Lebanon's political leaders have been talking - either directly or through envoys - but, so far, without concrete results.
Prime Minister Omar Karami has called for a unity government and threatened to resign again, if he is unable to form one. Opposition leaders are still rejecting his offer and saying he should get on with organizing elections to be held on time.
The government and its supporters argue that the opposition is jeopardizing the upcoming elections by refusing to join a Karami government that could then prepare the vote.
Opposition lawmaker Samir Franjieh rejects that notion.
"This is not true. They can form the government they want," he said. "They have the majority in the parliament. And, they have to assume their responsibility. What we want is a democratic and free election."
Opposition politicians and many average Lebanese blame Syria and the pro-Syrian Lebanese government for Mr. Hariri's assassination - an accusation both authorities have denied.
"We want an international investigation," he said. "We want the withdrawal of the Syrian troops. We want also the real democratic possibility to speak - our basic rights."
The just released United Nations report on the Hariri assassination is likely to embolden the opposition to press its demands. The report calls for a full international inquiry and accuses the Lebanese authorities of negligence and the Syrians of having at least indirectly contributed to the death of the popular former prime minister.
Lebanon's Shi'ite Hezbollah faction prefers to be seen as staying out of the fray, but has met with both sides of the political divide. Sheikh Mohammed Katharani is a member of Hezbollah's political bureau and tells VOA the politicians are being stubborn.
Sheikh Katharani says, in particular, the opposition's refusal to sit at the "roundtable of negotiations" and to form a national unity government is creating a political void and could lead the country to a catastrophe.
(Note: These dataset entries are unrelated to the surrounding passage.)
With rev-vdW-DF2, we obtain for Br substituting for Se (site 1 of 4) in HfSeTe [P3m1] (1 in 16) an electronic density of states near the Fermi level (within about 0.4 eV) of 0.266 states/eV per atom.
With HISS, we obtain for Mg3AuN [Pm-3m, #221] an electronic density of states near the Fermi level (within about 0.4 eV) of 0.258 states/eV per atom.
Calculations on Lu substituting for Y (site 2 of 2) in SrY4Se5 [R-3m] (6.25% Lu) with hybrid DFT (HSE06) yield an electronic density of states near the Fermi level (within about 0.4 eV) of 0.349 states/eV per atom.
With hybrid DFT (HSE06), we obtain for HfNb5C3N3 [P3m1, #156] an electronic density of states near the Fermi level (within about 0.4 eV) of 0.244 states/eV per atom.
Calculations on a neutral W vacancy in NbWS3Se [Pm, #6] (36-atom supercell) with GFN1-xTB (tight binding) yield an electronic density of states near the Fermi level (within about 0.4 eV) of 0.474 states/eV per atom.
Calculations on a neutral Ni interstitial in Ni5GaSe8 [I-4m2] (28-atom cell) with DFT (PBEsol) yield an electronic density of states near the Fermi level (within about 0.4 eV) of 0.645 states/eV per atom.
Calculations on VSnO4 [I41md] with DFT (PBEsol) yield an electronic density of states near the Fermi level (within about 0.4 eV) of 0.345 states/eV per atom, a spin polarization near the Fermi level of 96.43 %, a GH of 92.75 GPa, an aggregate Young's modulus Y (VRH) of 242.9 GPa, a C11 of 425.1 GPa and a C12 of 23.67 GPa.
With BEEF-vdW, we obtain for MgSc5 [P-6m2] an electronic density of states near the Fermi level (within about 0.4 eV) of 1.701 states/eV per atom.
Calculations on MoOI3Cl [Cm, #8] with rev-vdW-DF2 yield an electronic density of states near the Fermi level (within about 0.4 eV) of 0.535 states/eV per atom.
With DFT (r2SCAN), we obtain for Ti substituting for In in CsCl-type PdIn (x_Ti = 6.25%) an electronic density of states near the Fermi level (within about 0.4 eV) of 0.418 states/eV per atom.
Calculations on a neutral Ag vacancy in Mg9AgIn2 [P4/mmm, #123] (48-atom supercell) with r²SCAN+rVV10 yield an electronic density of states near the Fermi level (within about 0.4 eV) of 0.386 states/eV per atom.
With DFT (r2SCAN), we obtain for a neutral Zr vacancy (12-fold site) in Hf3ZrO [P1, #1] (30-atom supercell) an electronic density of states near the Fermi level (within about 0.4 eV) of 0.569 states/eV per atom.
Calculations on Al substituting for Zn in La6ZnBi2 [P-62m, #189] (x_Al = 25%) with r²SCAN+D4+SOC yield an electronic density of states near the Fermi level (within about 0.4 eV) of 1.207 states/eV per atom.
With HSEsol, we obtain for a neutral Hf vacancy in Hf2PdAl3 [P63/mmc, #194] (36-atom supercell) an electronic density of states near the Fermi level (within about 0.4 eV) of 0.583 states/eV per atom.
Calculations on a neutral N vacancy (site 3 of 3) in Hf5TiC3N3 [P3m1, #156] (36-atom supercell) with hybrid DFT (HSE06) yield an electronic density of states near the Fermi level (within about 0.4 eV) of 0.211 states/eV per atom.
With r²SCAN+SOC, we obtain for the (001) surface of Ca4Ir [I41/amd] (4.0 Å film) an electronic density of states near the Fermi level (within about 0.4 eV) of 0.646 states/eV per atom.
With hybrid DFT (HSE06), we obtain for Mg substituting for Mn in NbVMn2 [P4/mmm, #123] (x_Mg = 12.5%) an electronic density of states near the Fermi level (within about 0.4 eV) of 0.373 states/eV per atom.
With r²SCAN-L, we obtain for Hf substituting for Zr in ZrNbSi2As2 [P4mm, #99] (sublattice concentration 1/4) an electronic density of states near the Fermi level (within about 0.4 eV) of 0.280 states/eV per atom.
Calculations on neutral interstitial O in Y6ZrO12 [R-3, #148] (38-atom supercell) with hybrid DFT (HSE06) yield an electronic density of states near the Fermi level (within about 0.4 eV) of 0.505 states/eV per atom.
With r²SCAN+SOC, we obtain for a neutral Ir vacancy in Ta4Mo3Ir [Pmmm] (32-atom cell) an electronic density of states near the Fermi level (within about 0.4 eV) of 0.578 states/eV per atom.
With r²SCAN+SOC, we obtain for a neutral In vacancy (site 4 of 5) in Ba2AgIn7 [P-4m2] (30-atom cell) (remark: doubtful: a label or description may not fit the structure that was computed) an electronic density of states near the Fermi level (within about 0.4 eV) of 0.407 states/eV per atom.
With MS-PBEl, we obtain for Fe4NiAl3 [Cmmm] (remark: doubtful) an electronic density of states near the Fermi level (within about 0.4 eV) of 0.803 states/eV per atom, a spin polarization near the Fermi level of -7.23 % and a highest spin magnetic moment among all atomic sites of 1.158 μB.
Calculations on a neutral Sn interstitial in Sn3Si4 [C2/m] (42-atom cell) with DFT (PBEsol) (remark: doubtful: the cell, or its vacuum, may be too small for this result) yield an electronic density of states near the Fermi level (within about 0.4 eV) of 0.155 states/eV per atom.
Calculations on a neutral U vacancy in UAsTe [P4/nmm, #129] (24-atom supercell) with DFT (r2SCAN) yield an electronic density of states near the Fermi level (within about 0.4 eV) of 0.764 states/eV per atom, a spin polarization near the Fermi level of 71.02 %, a net magnetic moment of the simulation cell (spin only) of 14.74 μB and a highest spin magnetic moment among all atomic sites of 2.203 μB.
With DFT (PBEsol), we obtain for FeAsSb [P2/m, #10] an electronic density of states near the Fermi level (within about 0.4 eV) of 0.651 states/eV per atom.
With rev-vdW-DF2, we obtain for CoCuAl2 [Fm-3m, #225] an electronic density of states near the Fermi level (within about 0.4 eV) of 0.519 states/eV per atom.
With DFT (r2SCAN), we obtain for CaZnIn4 [Cmcm, #63] (remark: doubtful) an electronic density of states near the Fermi level (within about 0.4 eV) of 0.344 states/eV per atom.
Calculations on Fe substituting for Au in AuAl [Pnma, #62] (x_Fe = 25%) with PBEsol+SOC yield an electronic density of states near the Fermi level (within about 0.4 eV) of 0.450 states/eV per atom, a net magnetic moment of the simulation cell (spin only) of 1.454 μB, a highest spin magnetic moment among all atomic sites of 1.690 μB and a magnitude of the largest atomic orbital magnetic moment of 0.062 μB.
With r²SCAN+rVV10, we obtain for a neutral Zr vacancy (site 2 of 4) in Zr4Mo4CN7 [Pm] (32-atom cell) an electronic density of states near the Fermi level (within about 0.4 eV) of 0.328 states/eV per atom.
With MS0, we obtain for neutral interstitial N in ordered Zr0.75Ti0.25N [Cmmm, #65] (32-atom supercell) an electronic density of states near the Fermi level (within about 0.4 eV) of 0.325 states/eV per atom.
Calculations on ZrFe4Si2 [P42/mnm, #136] with rVV10 yield an electronic density of states near the Fermi level (within about 0.4 eV) of 0.915 states/eV per atom, a spin polarization near the Fermi level of -5.07 % and a highest spin magnetic moment among all atomic sites of 0.810 μB.
Calculations on Fe substituting for Mn (8-fold site) in Ti2WMn3 [P4/mmm] (8.33% Fe) with DFT (PBEsol) (remark: doubtful: the average over energy may be far from the value at the Fermi level itself, and can even change the other way) yield an electronic density of states near the Fermi level (within about 0.4 eV) of 0.655 states/eV per atom.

There are increasing concerns about the lingering political crisis and fears of instability, especially should the elections not take place on time or be flawed.
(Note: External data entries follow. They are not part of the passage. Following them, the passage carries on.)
- gold (Au), substitutional Ti: GGA-PBEsol (remark: this method missed its lab check) elastic dipole P, with P_ij = P δ_ij (positive for expansion of the host) -1.5 eV
- zinc-blende SiGe, Si-site Ta, an ordered alloy, in its lowest form at each charge: r²SCAN (remark: not checked against measurements) principal value of the isotropic elastic dipole tensor, P, for q = -1 and E_F = E_VBM (positive = expansive) 5.7 eV
- magnesium oxide (MgO), Mg-site Fe, in its lowest form at each charge: r²SCAN (remark: the supercell may bias an open shell's anisotropy; not checked against measurements) principal value of the isotropic elastic dipole tensor, P, for q = +1 and E_F = E_VBM (positive = expansive) 0.7 eV
- 3C-SiC (space group F-43m), interstitial Na, in the lowest form on its migration path: HSE (remark: not checked against measurements) principal value of the isotropic elastic dipole tensor, P, for q = +1 and E_F = E_VBM (positive = expansive) 20.5 eV
- silicon (Si), vacancy, in its lowest form at each charge: r²SCAN principal value of the isotropic elastic dipole tensor, P, for q = +2 and E_F = E_VBM (positive = expansive) -2.6 eV
- platinum (Pt), substitutional In: GGA-PBEsol (remark: this method missed its lab check) elastic dipole P, with P_ij = P δ_ij (positive for expansion of the host) 6.3 eV
- fluorite-type cobalt disilicide (space group Fm-3m, cubic), Co-site Mg: RPBE (remark: not checked against measurements) elastic dipole P, with P_ij = P δ_ij (positive for expansion of the host) 16.9 eV
- fluorite-type nickel disilicide, missing Si atom: RPBE (remark: not checked against measurements) elastic dipole P, with P_ij = P δ_ij (positive for expansion of the host) -7.1 eV
- aluminum (Al), substitutional Fe: r²SCAN (remark: the same calculation in PBEsol missed its lab check) elastic dipole P, with P_ij = P δ_ij (positive for expansion of the host) -4.4 eV
- beta-nickel monoaluminide, Ni-site vanadium: RPBE (remark: not checked against measurements) elastic dipole P, with P_ij = P δ_ij (positive for expansion of the host) 6.1 eV
- diamond-cubic Ge (space group Fd-3m), C on Ge's site, in its lowest form at each charge: HSE one third of the trace of the isotropic elastic dipole tensor, Tr(P)/3, in the 0 charge state (positive if the defect expands the lattice) -12.8 eV
- gallium arsenide (GaAs), Ga-site Ti, in its lowest form at each charge: HSE principal value of the isotropic elastic dipole tensor, P, for q = -1 and E_F = E_VBM (positive = expansive) 3.6 eV
- B2 ruthenium aluminide, Al-site Cu: RPBE (remark: not checked against measurements) elastic dipole P, with P_ij = P δ_ij (positive for expansion of the host) -1.3 eV
- titanium nitride (TiN), Ti-site Ir: RPBE (remark: not checked against measurements) elastic dipole P, with P_ij = P δ_ij (positive for expansion of the host) 3.8 eV
- rhodium (Rh), substitutional Pt: GGA-PBEsol (remark: this method missed its lab check) elastic dipole P, with P_ij = P δ_ij (positive for expansion of the host) 2.8 eV
- indium phosphide (InP), Ge interstitial, in the lowest form on its migration path: HSE (remark: the same calculation in r2SCAN missed its lab check) principal value of the isotropic elastic dipole tensor, P, for q = +2 and E_F = E_VBM (positive = expansive) 10.6 eV
- silver (Ag), substitutional Si: r²SCAN (remark: the same calculation in PBEsol missed its lab check) elastic dipole P, with P_ij = P δ_ij (positive for expansion of the host) -1.8 eV
- cubic diamond (carbon), substitutional Ge, in its lowest form at each charge: HSE one third of the trace of the isotropic elastic dipole tensor, Tr(P)/3, in the 0 charge state (positive if the defect expands the lattice) 31.8 eV
- tungsten (W), substitutional Sn: GGA-PBEsol (remark: this method missed its lab check) elastic dipole P, with P_ij = P δ_ij (positive for expansion of the host) 6.9 eV
- bcc tantalum, substitutional Pd: RPBE (remark: the same calculation in PBEsol missed its lab check) elastic dipole P, with P_ij = P δ_ij (positive for expansion of the host) -4.2 eV
- bcc Fe (space group Im-3m), S on Fe's site: RPBE (remark: this method missed its lab check) elastic dipole P, with P_ij = P δ_ij (positive for expansion of the host) 3.4 eV
- rock-salt titanium carbide (space group Fm-3m, cubic), missing Ti atom: RPBE (remark: not checked against measurements) elastic dipole P, with P_ij = P δ_ij (positive for expansion of the host) -0.7 eV
- B1 zirconium nitride, Zr-site Y: RPBE (remark: not checked against measurements) elastic dipole P, with P_ij = P δ_ij (positive for expansion of the host) 6.3 eV
- Mo (space group Im-3m), Pd on Mo's site: GGA-PBEsol (remark: this method missed its lab check) elastic dipole P, with P_ij = P δ_ij (positive for expansion of the host) -1.1 eV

Political analyst, Professor Sami Baroudi of Beirut's Lebanese American University, says the current stalemate is serious.
"Any postponing of the election will definitely add fuel to the political situation," he said. "And, equally important, the economy may not be able to handle this lengthy period of waiting, uncertainty and not knowing the direction in which the country is heading."
But, Professor Baroudi says the government should be careful about blaming the opposition for any postponement because that could backfire.
"Everyone will basically say you [the government] are not holding the election because you're afraid about losing power," he said. "So, they [the government] are really in a weak position. They know that if they hold the election according to schedule, they're going to lose many, many seats in parliament. How many, we don't know. And, at the same time, postponing the election will definitely further undermine the legitimacy of the existing regime. So, they are in a quandary."
Behind the scenes, there has been some political haggling. Christian factions want some of their former leaders released from prison or returned from exile. Hezbollah has gotten assurances from a prominent Druze leader that the opposition will not push for the militant Islamic group to be disarmed - at least not at this time.